Working Behind the Columns

Gothic Revival Beaumont is fashioned of granite from South Carolina’s Glassy Mountain. Photo by Marilynn Kay Photography

Once a summer playground for wealthy South Carolina Low Country families, the Village of Flat Rock evolved into a charming place defined by a sweet town center; Flat Rock Playhouse, the state theater of North Carolina; and Connemara, the last home of beloved American poet Carl Sandburg and his wife Lilian Steichen, an award-winning goat breeder. The town also happens to be a designated National Historic District, and it packs a unique inventory of historic structures in a small area — from the stunning St. John in the Wilderness Episcopal Church to the impressive Highland Lake Inn and grounds.

The town’s Historic Flat Rock, Inc. and related Cultural Center, housed in a 170-year-old post office, offers an occasional tour of homes. For the first time this year — the group’s 50th anniversary — they’ll open all three of the antebellum mansions that gave Flat Rock its early nickname, “The Little Charleston of the Mountains.” Beaumont, also known as the Johnstone-Hayne house, is Gothic Revival in flavor, fashioned of granite from South Carolina’s Glassy Mountain. Its namesake founder Andrew Johnstone was shot to death in his dining room by a band of Civil War-era bushwhackers, their affiliation unknown. After it was sold several times, the house was purchased by Franklin Brevard Hayne, who ordered a significant remodel in the early 20th century, resulting in notable changes and a landscaping overhaul with sunken gardens. The professionals on his payroll were significant: Beaumont’s redesign was conceived by Biltmore House chief architect Richard Sharp Smith, and the landscaping piece was overseen by another major maverick, Frederick Law Olmsted.

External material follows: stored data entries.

double-layer InSiS3; ML-r2SCAN+rVV10 (remark: this method failed a lab check); W_sep: 0.242 J/m²
SiTe2(0001) on a Ca2SnO4(101) substrate; ML-r2SCAN+rVV10 with HSE06 band edges (remark: this method failed a lab check); Schottky barrier Φn: 2.67 eV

Machine-learning estimates for known or invented materials (not first-principles results)

Al₂Fe₂CuS₉ in I4/m, No. 87 by ML-HSE06 hybrid DFT => high-frequency relative permittivity 11.0
TlCuAsO₄ in C2/c, No. 15, neutral arsenic vacancy defect (v_As), in the arsenic-rich limit by ML-r2SCAN meta-GGA => E_f 7.40 eV
Pt3Cr on amorphous ZrO2 by ML-r2SCAN meta-GGA (remark: a learned potential made the glass; this method failed a lab check) => effective metal work function 4.81 eV
cubic BaF₂(111) grown on zinc-blende AgI(111)A, lattice match 3 by ML-r2SCAN+rVV10 (remark: this method failed a lab check) => W_sep 0.30 J/m²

Mountain Lodge, circa 1827, is the oldest of the estates. It exudes simple sophistication, and, through new ownership, was recently brought back from complete neglect-induced ruin. Another of Charleston’s wealthy rice planters, and one of the first of the Lowcountry’s summer exiles, Charles Baring, founded the mansion. He and his wife also founded St. John in the Wilderness; they used it as their private chapel and later donated it to North Carolina’s Episcopal Diocese.

Mountain Lodge was built by Charles Baring, a wealthy Charleston rice planter, in 1827. Photo by Marilynn Kay Photography

The grandest of the structures, Saluda Cottages, is a stately home built on the old Saluda Path, now Little River Road. (The plural name is a mystery but probably had to do with outbuildings.) The home was erected by Count Joseph Marie Gabriel St. Xavier de Choiseul, a cousin of King Louis Philippe XV and a consul to Charleston and Savannah, in 1836. Despite its aristocratic founder, the original house was a plainer farmhouse style; like Beaumont, it, too, received a significant redesign, this one occurred in the 1880s courtesy of then-owner General Rudolph Siegling, editor of Charleston’s Post & Courier. An ode to Second French Empire grandeur, the special features include an elegant porte-cochère — the Victorian world’s answer to the garage — and an overall commanding symmetry. (See page 88 for a feature story on the home.)

For half a century, Historic Flat Rock has helped owners apply for historic preservation easements to save these homes. Rising president Victoria Flanagan notes that all proceeds from tours go “right back into our work.”